2. The student wrote the English and Latin together one above the other making each language
answer to the other.
3. The student translated the original Latin to English on his own. (This was part one of the Double
Translation).
4. Ten days later the student was given his final English translation and required to turn it back
into good Latin.
Benjamin Franklin wrote of a similar exercise that he employed to educate himself a century later. As
a young man, he came across a particular piece of writing that he delighted in, The Spectator, a series of
555 popular essays published in 1711 and 1712. These essays were intended to improve manners and
morals, raise the cultural level of the middle-class reader, and popularize serious ideas in science and
philosophy. These well written essays contained a style Franklin felt eager to emulate. Here Franklin
explains his method of “double translation” regarding The Spectator:
“With the view (imitating this great work) I took some of the papers, and making
short hints of the sentiments in each sentence, laid them by a few days, and when,
without looking at the book, tried to complete these papers again, by expressing
each hinted sentiment at length, and as fully as it had been expressed before, in any
suitable words that should occur to me. Then I compared my Spectator with the
original, discovered some of my faults, and corrected them.”
He became aware of his need for a greater stock of words in order to add variety and clarity of
thought to his writing.
“Therefore I took some of the tales in the Spectator, and turned them into verse; and,
after a time, when I had pretty well forgotten the prose, turned them back again.
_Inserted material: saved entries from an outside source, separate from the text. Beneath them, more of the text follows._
DFT results

Formula  System  Theory  Remark  Initial-state contribution to the Zn 1s binding energy shift from the average over Zn atoms in the defect-free film [eV]  Initial-state contribution to the Zn 1s binding energy shift, referenced to the same atom with no defect present [eV]
amorphous InGaZnO4 of low density (4.75 g/cm³)  Zn atom (bonded to 4 O; 3.30 Å from the defect) at an O vacancy holding one H (charge -1; as H on metal; the missing O was bonded to 1 Ga and 3 Zn; nearest metals Ga at 1.7 Å, Zn at 1.8 Å, Zn at 2.1 Å, Ga at 3.7 Å and In at 3.7 Å)  r2SCAN  not checked against measurements; a learned potential made the glass; it may ionize in a larger cell; metals trap two of the electrons, and in HSE06 such forms are almost never as stable as charge +1; without the cell's charged background, about 0.2 eV higher per unit of positive charge; with the core hole its sign may differ  -0.81  -0.46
Calculated properties

* NbWTe4 (space group P-6m2, no. 187), neutral interstitial copper atom, cell size N_atoms = 24: rev-vdW-DF2 (remark: doubtful) density of states within about 0.4 eV of the Fermi energy 0.372 states/eV per atom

Simulation summary

* Rh₂Mg₃Ba [P4/nmm, tetragonal]: r²SCAN site magnetic moment (max.) 0.05 μB, magnetisation μ_0M 0.02 T, absolute spin polarisation at the Fermi level 7 %
* LaAuAl3 [I4mm]: r²SCAN atomic volume 21 Å^3/atom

Computed values

HfZr2VN4 (space group P-6m2)
functional: DFT-PBEsol
bulk modulus B: 275 GPa

TlSiP (space group R3m)
functional: DFT-PBEsol
bulk modulus B: 64 GPa

tetragonal AgZr$_6$Al (space group No. 123)
functional: EAM (force field)
bulk modulus B: 92 GPa

Cs2Au6Se3S (space group Cm)
functional: DFT (r2SCAN)
bulk modulus B: 12 GPa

Calculated properties

When KNa₂GaH₆ [Fm-3m, No. 225] is calculated with r2SCAN+D3(BJ) (remark: doubtful: the cell and its end members may not have kept one structure), the mixing energy relative to K₃GaH₆ and Na₃GaH₆ in the Fm-3m structure is 126.5 meV/atom.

I also sometimes jumbled my collection of hints into confusion, and after some weeks
endeavored to reduce them into the best order, before I began to form the sentences
and complete the subject. This was to teach me method in the arrangement of
thoughts. By comparing my work with the original, I discovered many faults and
corrected them; but I sometimes had the pleasure to fancy that, in particulars of small
consequence, I had been fortunate enough to improve the method or the language,
and this encouraged me to think that I might in time become to be a tolerable English
writer, of which I was extremely ambitious.”
This Imitation In Writing series seeks to provide instruction in writing using the classical tool of
imitation. As we begin imitation in poetry, we will employ a similar method to what Franklin described.
We will find poems of truth, beauty, and goodness and emulate them, and maybe if we’re diligent, we
might in time become tolerable writers, too.